Docker for Data Science

blog
Published

August 24, 2017

Docker for Data Science

Docker is a tool that simplifies the installation process for software engineers. Coming from a statistics background I used to care very little about how to install software and would occasionally spend a few days trying to resolve system configuration issues. Enter the god-send Docker almighty.

Think of Docker as a light virtual machine (I apologise to the Docker gurus for using that term). Its underlying philosophy is that if it works on my machine it will work on yours.

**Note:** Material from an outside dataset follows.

M05 predicts that trigonal BaGaSb (space group P3m1, #156) has a calculated VBM–CBM gap of 0.98 eV. LDA gives cubic TaFe4Zn (space group F-43m, #216) a density of states within about 0.4 eV of the Fermi energy of 0.932 states/eV per atom, a spin polarisation in the vicinity of the Fermi level of -14.67 %, a VRH shear modulus G of 105.7 GPa, a modulus of elasticity (Hill average) of 276.4 GPa, an elastic stiffness constant C11 of 367.4 GPa and an elastic stiffness constant C12 of 176.6 GPa. r²SCAN gives rhombohedral NaLiTa2O6 (space group R3, #146) (2/2 SL) a formation enthalpy of -2.90 eV per atom. r²SCAN predicts that orthorhombic Sn6TeSe (space group Pmmm, #47) (1/1 SL) has a V/N of 28.8 Å³/atom. PET-OMat-S (machine-learned potential) gives cubic UPt4Sn (space group F-43m, #216) a formation enthalpy of -0.54 eV per atom. GGA-PBEsol predicts that CsCl-type RhIn has a V/N of 16.3 Å³/atom. Experiment gives it a volume of 16.32 Å³/atom (diffraction). RPA@r²SCAN gives TiCdMg2 (space group P4/mmm) (remark: doubtful: it includes the strain energy of another functional's geometry) a formation enthalpy of 0.03 eV per atom. PET-OMat-S (machine-learned potential) predicts that hexagonal Cr3Sn (space group P63/mmc, #194) has a V/N of 14.2 Å³/atom. GGA-PBEsol gives monoclinic AgInSeS (space group Pm, #6) (1/1 SL) a V/N of 25.7 Å³/atom. GGA-PBEsol predicts that orthorhombic V2FeRu (space group Pmma, #51) (4/4 SL) has a mass per unit volume of 8.707 g cm⁻³, an avg. NN distance r_NN of 2.460 angstrom, a lattice parameter a of 4.129 angstrom, a b of 2.911 angstrom, a c-axis lattice parameter of 16.42 angstrom and a mean separation ⟨d⟩ between ruthenium and its 8 closest neighbors of 2.566 angstrom. GGA-PBEsol predicts that trigonal Na2SrS2 (space group P-3m1, #164) has a hole effective mass m_h* harmonically averaged over directions of 1.609 m_e and a highest zone-center phonon frequency of the computed cell of 229.5 cm⁻¹. HSEsol gives BaAg2ZnSi (space group Imm2) a calculated VBM–CBM gap of 0.00 eV. PET-MAD-S 1.6 (machine-learned potential) gives C15 TaV2 a bulk elastic modulus of 171 GPa. When it is measured, the bulk modulus is 194 GPa (resonant ultrasound spectroscopy). r²SCAN predicts that tetragonal TiGeO4 (space group I41/amd, #141) has a V/N of 10.5 Å³/atom. SCAN gives monoclinic CuAl4 (space group C2/m, #12) (remark: doubtful: it includes the strain energy of another functional's geometry) a formation enthalpy of -0.07 eV per atom. PET-OMat-S (machine-learned potential) predicts that tetragonal TaNbCo6 (space group P4/mmm, #123) (1/1 SL) has a formation enthalpy of -0.20 eV per atom. PET-OMat-S (machine-learned potential) gives rhombohedral Hf4Ga2BC (space group R3m, #160) (2/2 SL) a formation enthalpy of -0.60 eV per atom. WC gives hexagonal Ag2CuNiIn4 (space group P-6m2, #187) (2/2 SL) a formation enthalpy of 0.13 eV per atom. r²SCAN predicts that hexagonal Nb2Ir2SiGe (space group P-6m2, #187) has a formation enthalpy of -0.68 eV per atom. HLE17 predicts that tetragonal MgZrCo2Ni2 (space group P-4m2, #115) (2/2 SL) has a calculated VBM–CBM gap of 0.00 eV. GGA-PBEsol gives CsGdS2 (space group R-3m) a net spin moment of 1.75 Bohr magnetons per atom. r²SCAN gives hexagonal Ti4SnSb (space group P-6m2, #187) (1/1 SL) a formation enthalpy of -0.40 eV per atom. SevenNet-0 (machine-learned potential) gives monoclinic Zr2NbVC2N2 (space group P2/m, #10) (2/2 SL) a V/N of 11.4 Å³/atom. PBEsol+DMFT predicts that WVS4 (space group Cmm2) has a largest persistent d-electron local moment in the paramagnet of 0.279 Bohr magnetons, a largest instantaneous d-shell magnetic moment of 1.798 Bohr magnetons and a quasiparticle mass enhancement 1/Z of 1.204.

What’s in it for Data Scientists

  1. Time: The amount of time that you save on not installing packages in itself makes this framework worth it.
  2. Reproducible Research: I think of Docker as akin to setting the seed in a report. This makes sure that the analysis that you are generating will run on any other analysts machine.

How Does it Work?

Docker employs the concept of (reusable) layers. So whatever line that you write inside the Dockerfile is considered a layer. For example you would usually start with:

FROM ubuntu
RUN apt-get install python3

This Dockerfile would install python3 (as a layer) on top of the Ubuntu layer.

What you essentially do is for each project you write all the apt-get install, pip install etc. commands into your Dockerfile instead of executing it locally.

I recommend reading the tutorial on https://docs.docker.com/get-started/ to get started on Docker. The learning curve is minimal (2 days work at most) and the gains are enormous.

Dockerhub

Lastly Dockerhub deserves a special mention. Personally Dockerhub is what makes Docker truly powerful. It’s what github is to git, a open platform to share your Docker images.

My Docker image for Machine Learning and data science is availale here: https://hub.docker.com/r/sachinruk/ml_class/